With the campaign, consumers suddenly began to care about the brand of the processor in their home computers, and it propelled Intel into the dominant position in computer processing for more than a decade.
But for the last decade, Intel has been a fading star.
Intel has long supported the x86 architecture, which does what is known as “complex instruction set computing” (CISC).
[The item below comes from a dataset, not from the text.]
First-principles data

With HSE, we obtain for Ga-site Sn with added H close to the a-SiO2/a-InGaZnO4 interface (2.6 Å from interface 1 on the amorphous InGaZnO4 side) (remark: one site in one model; not checked against measurements) an E_b (positive if bound) vs. interstitial H 6.0 Å into amorphous InGaZnO4, E_F at the valence band maximum of amorphous InGaZnO4 of -0.34 eV, a H binding energy relative to interstitial H 6.0 Å into a-InGaZnO4, positive if bound, E_F at midgap of a-InGaZnO4 of -0.34 eV and a binding energy relative to interstitial H 6.0 Å into amorphous InGaZnO4, bound positive, Fermi level at the amorphous InGaZnO4 conduction band edge of -0.34 eV.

This architecture allows software code to be simpler and less demanding on memory and storage.
The demand for complex computer processors waned, and with the smartphone era, the demand shifted to processors that could balance power with energy efficiency.
This is where Intel has floundered.
All smartphones and tablets use reduced instruction set computing (RISC), and one of the most popular architectures is known as ARM, after its parent company ARM Holdings, Inc. (NASDAQ: ARMH).
ARM is nearly ubiquitous in mobile technology.
On Tuesday it was revealed that Intel, after a few abortive attempts at creating smartphones running on its x86 chips, will begin producing ARM chips.
What they’re doing
At the ARM developers conference, Altera (NASDAQ: ALTR) announced that Intel will be fabricating a 64-bit ARM Cortex A53 processor for its Stratix 10 system-on-a-chip. This is significant for a number of reasons.
Most of the currently available ARM chips are 32-bit. Apple broke out with the announcement that its A7 processor was 64 bit, but with this announcement, Intel is promising the first 64-bit quad-core ARM processor.
On its face, it looks like Intel is caving into competitive pressures from the likes of Nvidia, Qualcomm and Samsung by jumping over to the most popular mobile architecture.
But this announcement is not a new attempt on the smartphone market just yet. These Altera chips are generally used in communications infrastructure and network appliances, where the power supply is constant, and applications single.
Intel’s weak x86 mobile strategy is not changing yet.
Instead, it’s a sign that Intel’s foundry business is a potential winner in spaces where Intel itself has traditionally done poorly.
What it means
Intel can be hired to manufacture chips for other semiconductor companies. For a long time, the only chips Intel produced were its own.
Now, major “fabless” semiconductor companies like Qualcomm, Nvidia, and Broadcom can contract Intel to build their chips for them. This is known as the foundry model in chipmaking, and leading companies TSMC, Samsung, and Globalfoundries all participate.
Intel does not have the largest semiconductor fabrication facilities in the world. What it does have is a 14 nanometer chipmaking process, which puts Intel ahead of most other companies in terms of transistor density and cost effectiveness.
Taiwan Semiconductor Manufacturing Co. (TSMC) is the world’s highest grossing foundry, but it still hasn’t released its own 20nm process, The company expects to make more than 30 designs using this process in 2014. At that point, Intel’s 14nm Broadwell processor family is expected to begin rolling out.
In other words, Intel is now positioned as an alternative ARM foundry for the major hardware providers in the smartphone world, even though it hasn’t actually started making the chips yet.